A slogan branded the site “the original beach indoors,” boasting Europe’s first indoor surf pool, a tropical lagoon, rooftop monorail, splash pool, poolside sun tan beds, a dragon water slide, toddler’s jungle pool, bars and a restaurant and free night time entertainment.

The octopus and elephant slides were there since day one and were specially made as part of the concept design. Flumes and the dragon slide were added later on. When the memorable words, 'Waves in the lagoon pool' were called over the loudspeaker, many excited children came running to jostle for a position to experience the thrills of the wave machine.

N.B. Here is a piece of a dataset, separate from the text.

{"compound": "NbV2O6", "space_group": "P1", "method": "G₀W₀@HSE06", "minimum direct quasiparticle gap within a single spin channel (G_0W_0, HSE06 starting point) [eV]": 2.65, "spin splitting of the conduction band edge (HSE06+G0W0) [eV]": 0.00, "bandgap from single-shot GW on top of HSE06 [eV]": 2.61, "VBM spin splitting (G0W0, HSE06 starting point) [eV]": 0.00}
{"compound": "FeV(BO3)2", "space_group": "P2/c", "method": "G₀W₀@HSE06", "minimum direct quasiparticle gap within a single spin channel (G_0W_0, HSE06 starting point) [eV]": 3.48, "spin splitting of the conduction band edge (HSE06+G0W0) [eV]": 0.00, "bandgap from single-shot GW on top of HSE06 [eV]": 3.30, "VBM spin splitting (G0W0, HSE06 starting point) [eV]": 0.00}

For adults, there were coin operated sunbeds at the poolside and people were even allowed to smoke.

But the council always knew that the building materials being used, especially for the roof, only had a 15-year life span due to its exposure to the elements with being by the sea. Essential refurbishment works weren't carried out due to cuts in funding.

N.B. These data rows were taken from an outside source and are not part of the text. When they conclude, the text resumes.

DFT results

In experiments on FeS (P-62c), the band gap is 0.1 eV (p-type). Within DFT-PBEsol, FeS (P4/nmm, tetragonal) is found to have a computed band gap of 0.00 eV.
NaNiO2 (P3121) was studied in hybrid DFT (HSE06), where its computed band gap equals 2.92 eV.
Ba2HgAs2 (Cmc21) was studied in HSE06 with spin-orbit coupling, where its computed band gap equals 0.60 eV.
HfTh$_2$O$_6$ (P-3m1, trigonal) was studied in hybrid DFT (HSE06), where its computed band gap equals 5.36 eV.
DFT results

rammelsbergite (NiAs2), (010) surface, 11.5 Å thick film
functional: PBEsol
WF: 4.9 eV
Calculated properties

crystal & space group & case & functional & remark & result \\
\hline
beta-trisilicon tetranitride & P6$_{3}$/m & $\mathrm{Zn_{i}}$ center, in the growth limit that most favours this defect & r2SCAN with HSE06 band edges & - & formation energy with the Fermi level at midgap 4.07 eV \\
MgZnO2 & Pmc21 & interstitial O & r2SCAN with HSE06 band edges & further charges may be stable & (0/+1) CTL above the VBM 0.71 eV; (0/+1) CTL below the CBM 3.15 eV; (-2/0) CTL above the VBM 3.03 eV; (-2/0) CTL below the CBM 0.83 eV \\
monoclinic Ba$_{2}$ZnAsN(001) surface & P2$_{1}$/m & terminated by Ba over As, from the bulk band edges & r2SCAN+rVV10 & - & IP 2.46 eV \\
monoclinic gallia & - & $\mathrm{Ti_{Ga}}$–$\mathrm{In_{Ga}}$ complex & PBE0 & - & (0/+1) CTL above the VBM 3.92 eV \\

In 2001, the running of the Sun Centre was handed over to arms-length trust, Clwyd Leisure who later came under fire for its “ineffective management” and “sub-standard services.”

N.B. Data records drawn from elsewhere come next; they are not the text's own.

Simulation summary

| formula | system | method | remark | shift in the O K-edge absorption threshold with respect to the same atom without the defect [eV] | defect-induced shift of the same atom's O K-edge absorption centroid [eV] |
|---|---|---|---|---|---|
| amorphous InGaZnO4 of low density (5.24 g/cm³) | O atom (neighbours Zn at 1.84 Å (which has 4 O), In at 2.09 Å (5 O), In at 2.14 Å (5 O); 2.79 Å from the defect) at an O vacancy (charge +2; the missing O was bonded to 1 Ga and 3 Zn; nearest metals Zn at 1.8 Å, Ga at 2.0 Å, Zn at 2.8 Å, Zn at 2.8 Å and In at 3.5 Å) | r2SCAN with half a core hole | such values missed their lab check; a learned potential made the glass; includes a lasting rearrangement of the glass | -0.43 | 0.00 |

* FeCo₂Al₄ (I4/mmm, tetragonal): r2SCAN-L computed band-gap energy 0.00 eV
* thallium monotelluride (I4/mcm, tetragonal): BLYP (remark: without LO-TO splitting) highest Γ-point phonon frequency 127 cm^-1
* Ba3CaPb2O8 (P-3m1): hybrid DFT (HSE06) computed band-gap energy 3.40 eV
* manganese hexafluorotitanate (P1̄, triclinic): MACE-MPA-0 (machine-learned potential) incompressibility 31 GPa
* Lu₂BiO₂ (I4/mmm, tetragonal): hybrid DFT (HSE06) atomic volume 19.2 Å³/atom
* Ni₃Ir (Immm, orthorhombic): TM DOS near EF (about ±0.2 eV) 1.659 states/eV per atom, average Fermi velocity 2.098 10⁵ m/s
* SrHOCl (P63mc), +2.25% biaxial strain in the (11-20) plane, other dimensions held: hybrid DFT (HSE06) average nearest-neighbor distance ⟨dNN⟩ 1.841 angstrom, minimum first-shell distance around H 0.967 angstrom, longest H–X distance (X = first-shell neighbor) 0.967 angstrom
* CaZrN₂O₈ (P3̄, trigonal): HSE12 (remark: doubtful) electron effective mass m* 4.11 m₀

* Rb₂PdCdHgCl₈ [Cm]: GGA-PBEsol (remark: doubtful: the cell and its end members may not have kept one structure) mixing energy relative to Rb₂PdHg₂Cl₈ and Rb₂PdCd₂Cl₈ in the C2/m structure 4.458 meV/atom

Task: estimate the r2SCAN on HSE06 geometries result for substitutional C on the Si site complexed with substitutional Al on the Si site in low quartz (SiO₂) (charge +1, spin 1, about C1 symmetry, nucleus: O with 1 Si at 1.60 Å and 1 Al at 1.68 Å, 5.17 Å from the atom with the most spin) (remark: in a test radical the isotropic part was over 25% off the all-electron value).
Answer: isotropic ¹⁷O hyperfine constant A_iso -5.96 MHz and anisotropic ¹⁷O hyperfine coupling constant b (A∥ = a + 2b) -9.41 MHz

It was shut down suddenly in 2014 when the council pulled the plug on its £200k annual subsidy to the not-for-profit company.

Both bodies were heavily criticised for the failings that led to the demise of the attraction.

In 2016 locals waved goodbye to the much-loved water park during its demolition with the iconic slides thrown on the scrapheap.

A new water attraction SC2 (that doesn't stand for Sun Centre 2 apparently – although noone seems to know what it does stand for) was opened further up the promenade.

Meanwhile, Zip World's £2.5m Skyflyer attraction briefly loomed over the Sun Centre's grave promising unrivalled views from 400ft high when it was to open in 2022.

But the ill-fated blimp failed to get off the ground after a series of safety setbacks, with the remnants of Hurricane Lee putting an end to the giant inflatable.

Zip World say they are now "exploring other options" for the Rhyl site.

Rhyl resident, Glenn Mitchell, who watched the Sun Centre emerge and whose brother went on to be head electrician, said: “As a kid, I watched it being built.

"I couldn’t wait to get inside and see the wonders advertised.

"It was a fascinating place: the wave machine, the tropical look, it was warm, sunny full of life and fun, a haven away from the outside world come rain or shine.

“You didn’t need to go anywhere else as it was all contained in one place. Happy memories, now tinged with sadness that it’s gone.”